Tuesday, February 8, 2011

Please remember to proofread the advertisements


"Let Us Meet Your Needs With
Meet That is Pure"

...reads this botched advertisement from the October 4, 1919, edition of The State Register1 of Laurel, Delaware. (Price 3 cents per copy.)

It's a shame they bungled the play on words with meet/meat. Think somebody got yelled at when the newspaper came out? Think that person ever dreamed his or her error would be highlighted on something called "the internet" 91 years later?

I love the portion of the advertisment that reads: "scrapple2 that is eatable."

I couldn't find much more about George C. Spicer's sanitary, government-supervised meat shop.
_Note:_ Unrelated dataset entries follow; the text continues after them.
r2SCAN meta-GGA predicts that Ni3AgN (space group Pm-3m) (remark: without LO-TO splitting) has a highest-frequency Γ mode without LO–TO splitting of 510 cm-1.
HSE12 gives SrMgSn3 (space group I-4m2) (remark: without LO-TO splitting) a highest-frequency Γ mode without LO–TO splitting of 191 cm-1.
Measurements on unstrained SiO2 (P42/mnm) find a highest zone-centre phonon of 966.2 cm⁻¹ (Raman). Vashishta (force field) predicts that SiO2 (space group P6322) ([0001] axis strained by +2.4%, remaining dimensions unchanged) (remark: without LO-TO splitting) has a highest-frequency Γ mode without LO–TO splitting of 565 cm-1.
DFT (PBEsol) gives BiTaO4 (space group Cmc21) (remark: without LO-TO splitting) a highest-frequency Γ mode without LO–TO splitting of 892 cm-1.
DFT (PBEsol) gives ScIrGa5 (space group P4/mmm) (remark: without LO-TO splitting) a highest-frequency Γ mode without LO–TO splitting of 258 cm-1.
DFT (PBEsol) predicts that Cu3Co4Ge2 (space group P-3m1) (remark: without LO-TO splitting) has a highest-frequency Γ mode without LO–TO splitting of 274 cm-1.
EAM (force field) gives WAu3 (space group Pmmm) (keeping the WPt3 lattice) (remark: without LO-TO splitting) a highest-frequency Γ mode without LO–TO splitting of 165 cm-1.
CHGNet 0.3.0+D3(BJ) (machine-learned potential) gives CuGaI4 (space group I-4) (remark: doubtful: it relaxed to a cell whose proportions differ from the given one's by over 8%; without LO-TO splitting) a highest-frequency Γ mode without LO–TO splitting of 167 cm-1.
HSE06 hybrid DFT predicts that LaAuGa6 (space group P4/mmm) (+1% biaxial strain in the (100) plane) (remark: without LO-TO splitting) has a highest-frequency Γ mode without LO–TO splitting of 250 cm-1.
r2SCAN+D3(BJ) predicts that ZrWS4 (space group P2/m) (remark: without LO-TO splitting) has a highest-frequency Γ mode without LO–TO splitting of 373 cm-1.
SevenNet-l3i5 (machine-learned potential) predicts that Ti3NbMoGa3 (space group P4mm) (remark: doubtful: it relaxed to a cell whose proportions differ from the given one's by over 8%; without LO-TO splitting) has a highest-frequency Γ mode without LO–TO splitting of 259 cm-1.
SevenNet-0 (machine-learned potential) predicts that AgNaSn2F6 (space group R3) (remark: without LO-TO splitting) has a highest-frequency Γ mode without LO–TO splitting of 380 cm-1.
EAM (force field) predicts that Ag2Au (space group I4/mmm) (keeping the Pd2Au lattice) (remark: without LO-TO splitting) has a highest-frequency Γ mode without LO–TO splitting of 190 cm-1.
rVV10 gives Hf2GeS4Se2 (space group Cm) ([010] axis strained uniaxially by -1%) (remark: without LO-TO splitting) a highest-frequency Γ mode without LO–TO splitting of 342 cm-1.
HISS gives TaMoW2 (space group Fm-3m) (remark: without LO-TO splitting) a highest-frequency Γ mode without LO–TO splitting of 239 cm-1.
r2SCAN meta-GGA gives breithauptite (NiSb) (remark: without LO-TO splitting) a highest-frequency Γ mode without LO–TO splitting of 258 cm-1.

Simulation summary

According to r2SCAN+rVV10, the oxygen dangling bond (two hafnium neighbors) with added hydrogen close to the interface of amorphous HfO$_{2}$ on single-layer WSe$_{2}$ (1.5 Å from interface 1 on the amorphous HfO$_{2}$ side) (remark: one site in one model; shallow levels aren't counted; a lower structure may be missing) has an energetically favoured defect charge q throughout the energy gap of single-layer WSe$_{2}$ of 0.00 e. According to HSE06+D3(BJ), a singly coordinated O bonded to one Al near the a-Al$_{2}$O$_{3}$/monolayer WSe$_{2}$ interface (1.2 Å from interface 2 on the amorphous Al$_{2}$O$_{3}$ side) (remark: one site in one model; shallow levels aren't counted; the defect moves or rebonds away from this site) has an energetically favoured defect charge q throughout the energy gap of single-layer WSe$_{2}$ of -1 e.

I do believe, however, that I found some information about Spicer's family tree.

Seems he was born around 1890 and married Eliza Jane Culver around 1913. They had five children: George Irving Spicer, Anna Louise Spicer, Mary Spicer, Edward Spicer and Erma Esther Spicer.

Footnotes

1. According to the Delaware Public Archives on the state's website: "The Laurel Gazette was a weekly newspaper published in Laurel. By 1896 it had combined with the Sussex Countian to form The Sussex Countian and Laurel Gazette. It was renamed The State Register in 1904."

2. My wife has written a lot about scrapple on her blog "Only in York County". Some of those entries:

1 comment:

  1. Thank you so much for sharing those scrapple links of mine! I would argue that few scrapples are "eatable," so I side with the ad!